What we need now, more than ever, are not critiques of the extant but models of the new -- new institutions, new social practices, new identities, new purposes, new ways of measuring and valuing what matters. If we're ever going to get off the sinking USS Fossil Growth and into lifeboats, we need to know where we're heading. A new North Star.
We need people who can make a prosperous, enjoyable, sustainable world vivid and real. That will be the work of creators and dreamers . . . It will mean acts of social and economic entrepreneurship, art and storytelling, irrational hope and optimism. It will involve lots of experiments undertaken by people unwilling to be constrained by the limits of the "realistic," people who are willing to try, to risk failure or absurdity.
Personally, I put in my 30-odd hours per week on the project of getting the public to notice some dysfunction or another - and ideally helping them understand some potential solutions, but on my own time I ought to be able to pick up D.R.'s gauntlet and flirt with irrational optimism and constructive trying.
So what do I want?
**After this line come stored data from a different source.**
| crystal | space group | system | functional | result |
|---|---|---|---|---|
| TaWSSe3 | P-3m1 | at 8 GPa | HSE06+D3(BJ) | N(E) within ~0.4 eV of EF 0.285 states/eV per atom; GH 64.28 GPa; Young's modulus E in the Hill approximation 162.2 GPa; C11 252.3 GPa; C12 76.69 GPa; C13 43.10 GPa |
| AgCdF3 | Pm-3m | - | PBEsol | heat of formation -1.43 eV per atom |
| Pb2Zr3O8 | C2/m | +1% biaxial strain in the (010) plane | HSE06 | theoretical energy gap 4.57 eV |
| Ti₅Pb₃ | P6₃/mcm | +2.4% axial strain in the [0001] direction | PBEsol | N(E) within ~0.4 eV of EF 1.082 states/eV per atom; E_strain 5.876 meV atom⁻¹; axial stress under uniaxial loading (tensile positive) 4.197 GPa |
| Ga₃AlSe₂S₂ | P3m1 | +2.4% axial strain in the [11̄00] direction | r²SCAN+D3(BJ) | electron effective mass m* 0.48 m_0 |
| Na2AlBSe4 | I-4 | - | r²SCAN-L | volume per atom 22.8 Å³ per atom |
| NaLu₂NbO₆ | R3 | R3 configuration, 25% heteroatomic pairs | MACE-MPA-0 (machine-learned potential) | volume per atom 13.2 Å³ per atom |
| Sr₄N₂FI | R3̄m | - | PBEsol | electron effective mass m* 0.31 m_0 |
| Rb₂SrF₂I₂ | I4/mmm | - | PBEsol+D3 | direction-averaged hole mass mh (harmonic mean) 0.970 m_0; GH 14.72 GPa; Young's modulus E in the Hill approximation 36.89 GPa; C11 58.97 GPa; C12 23.69 GPa |
| Zr2AuGa3 | R-3m | +1.2% biaxial strain in the (11-20) plane | PBEsol | N(E) within ~0.2 eV of EF 0.524 states/eV per atom; E_strain 3.867 meV atom⁻¹; mean in-plane stress (negative in compression) 3.075 GPa |
| K₃MnCl₅ | I4/mcm | NM calculation | PBEsol | volume per atom 26.5 Å³ per atom |
| YZn₂O₆ | P3̄1m | in the unit cell of YMn₂O₆ | r2SCAN | reflectivity at 589 nm 58.77 %; refractive index n (λ = 589 nm) 1.483; extinction coefficient at 589 nm 2.868; refractive index n (λ = 193 nm) 1.448; extinction coefficient at 193 nm 0.098 |
| sigma-phase Ta₂Al | - | +3.6% biaxial strain parallel to (110) | PET-OMAD-S (machine-learned potential) | volume per atom 17.5 Å³ per atom |
| In₂Ga₃As₄Sb | I4̄m2 | +2% axial strain in the [100] direction | r2SCAN | E_strain 2.881 meV atom⁻¹; axial stress under uniaxial loading (tensile positive) 1.776 GPa |
| C₁₂H₃₆Cl₁₂O₆S₆Tc₃ | P1̄ | - | r²SCAN+rVV10+SOC | largest local spin magnetic moment μ_spin 2.450 μ_B; maximum magnitude of the site-projected orbital moment 0.033 μ_B |
| La₃TiAl₂O₉ | P3̄m1 | - | MACE-MPA-0 (machine-learned potential) | volume per atom 11.5 Å³ per atom |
Cl2 Cs1 I1 (R-3m, no. 166), (11-20) face, 15.0 Å thick by PBE+D3(BJ) → ionization potential 5.65 eV
Zn3CdO4 (Pm-3m) by PBE (remark: doubtful: the cell and its end members may not have kept one structure) → energy of mixing from CdO and ZnO in the Fm-3m structure 84.98 meV/atom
Q: What does r2SCAN give for KRu4O8 in I4/m?
A: The density is 6.17 g/cm³, the energy above competing phases is -5 meV/atom, the cohesive energy is 5.01 eV/atom and the states at Fermi level is 0.30 per eV per atom.

Q: What does r²SCAN+U give for CuCo₃O₄ in R3̄m?
A: The density is 5.75 g/cm³ and the energy above competing phases is 73 meV/atom.

Q: What does r2SCAN give for PdHf₂O₆ in Pbcn?
A: The density is 8.82 g/cm³, the energy above competing phases is 71 meV/atom and the cohesive energy is 6.38 eV/atom.

Q: What does r²SCAN+rVV10 give for Pb₅O₄ in P4/nmm?
A: The density is 9.64 g/cm³, the energy above competing phases is 13 meV/atom, the cohesive energy is 4.11 eV/atom and the states at Fermi level is 0.05 per eV per atom.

Rb2IBrF2 [Cmcm] / HSEsol / calculated energy gap 3.01 eV
Hf4Ti4C5 [R3m], Mo_Ti (3-fold site), x_Mo = 25% / mBEEF / density of states within about 0.4 eV of the Fermi energy 0.333 states/eV per atom
Ti4In2C (001) [I4_1/amd], 12.7 Å thick / HSE (remark: doubtful: it includes the strain energy of another functional's geometry) / surface formation energy 1.18 J/m2
WRu2Al (110) [P4/mmm], 8.4 Å thick / vdW-DF2 / vacuum work function 4.68 eV
Ti2V2C3 [C2/m] / r²SCAN / average distance from C to its 6 nearest neighbors 2.091 angstrom
Zr4PtCu (100) [I422], 13.3 Å thick / PET-MAD-S 1.6 (machine-learned potential) / surface formation energy 1.90 J/m2
Y4Sb3Bi [I4/mmm] / MACE-MPA-0 (machine-learned potential) / formation energy per atom -1.10 eV atom⁻¹
K2CdO2 (010) [Pbcn], 6.1 Å thick / r²SCAN (remark: doubtful: the cells may differ in a second way, such as a distortion that only some of them made, so their differences needn't come from the stated change) / calculated smallest direct gap 0.963 eV
Sc2RhGa3 (10-10) [P6_3/mmc], 13.6 Å thick / GGA-PBEsol / density of states within about 0.2 eV of the Fermi energy 0.562 states/eV per atom
Y2RuNi3P4 [P-4m2] / MS1 / density of states within about 0.4 eV of the Fermi energy 0.405 states/eV per atom
Sr2AgAl (010) [P2_1/m], 11.6 Å thick / DFT-LDA (remark: doubtful: it includes the strain energy of another functional's geometry) / surface formation energy 0.68 J/m2
ThCr2Si2-type SrRh2As2, Sn_As, substituted fraction x = 1/10 / r²SCAN / density of states within about 0.4 eV of the Fermi energy 0.626 states/eV per atom
Bi4Y3InO12 [P1] / r²SCAN / formation energy per atom -2.33 eV atom⁻¹
Fe11Si5 [Pm-3m] / DFT-LDA / density of states within about 0.4 eV of the Fermi energy 0.867 states/eV per atom / spin polarization around the Fermi energy 28.59 % / largest on-site spin moment 2.405 μ_B
NbW3Mo2 [P4/mmm] / WC (remark: doubtful: it includes the strain energy of another functional's geometry) / formation energy per atom -0.06 eV atom⁻¹
Sr4Mg3Ag (110) [P4/mmm], 5.7 Å thick / PET-OMAD-S (machine-learned potential) / surface formation energy 0.37 J/m2
CuZn2P2O8 (001) [P-1], 6.1 Å thick / r²SCAN / E_vac − E_CBM 6.13 eV
CoPdHf3Si4 [Cm] / PET-OMat-S (machine-learned potential) / polycrystalline shear modulus in the Voigt-Reuss-Hill approximation 65.29 GPa / isotropic Young's modulus in the Voigt–Reuss–Hill (VRH) scheme 172.3 GPa / highest Γ-point phonon frequency of the simulation cell 447.9 cm^-1 / alloy formation enthalpy from the C2/m parent compounds Co2Hf3Si4 and Pd2Hf3Si4 17.81 meV atom⁻¹ / ν_VRH 0.320 / isotropic aggregate VP 5.084 km/s
Zr3Ta2AlC2 (11-20) [P3m1], 7.9 Å thick / MGGAC / vacuum work function 3.27 eV
WC-type vanadium mononitride / PET-OMAD-S (machine-learned potential) / mean atomic volume 8.3 Å³/atom; vs experiment: VN (Fm-3m): volume 8.77 Å³/atom (diffraction)
Al8Si [I4/mmm] / r²SCAN (remark: doubtful) / density of states within about 0.2 eV of the Fermi energy 0.386 states/eV per atom
Ca6PdAu5 (010) [Cmmm], 7.5 Å thick / HISS (remark: doubtful) / density of states within about 0.2 eV of the Fermi energy 0.403 states/eV per atom
sulfuric anhydride [P2_1/c], Pd_S, substituted fraction x = 1/8 / r2SCAN+rVV10 (remark: doubtful: two programs disagree under rev-vdW-DF2) / mean distance between the dopant and its 2 nearest neighbours 1.805 angstrom
Ca2ZnO3 [Immm] / LDA+U / bulk modulus K 145 GPa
Calculated properties

Q: What does DFT (PBE) give for NaNbS₂ in P6₃/mmc (-0.75% biaxial strain parallel to (0001))?
A: The wavenumber of the lowest-lying optical phonon at the Brillouin zone centre (negative if imaginary) is 51.95 cm⁻¹.

Task: estimate the PET-OMat-S (machine-learned potential) result for CuBiTe₂ in R3m.
Answer: wavenumber of the lowest-lying optical phonon at the Brillouin zone centre (negative if imaginary) 20.07 cm⁻¹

I want to live in a society that is sustainable in every sense. One that enriches our earth and our ecosystems rather than despoiling them. I want to live as part of a community that is progressing into greater wisdom and deeper living rather than what we have today - islands of faltering struggle in great, oceanine turmoil of delusion, denial and destruction. I want to live not in rejection of something, but in affirmation of something. And I don't want to have to invent it all myself.
So what do I do? Something absurd? That is what I have to figure out.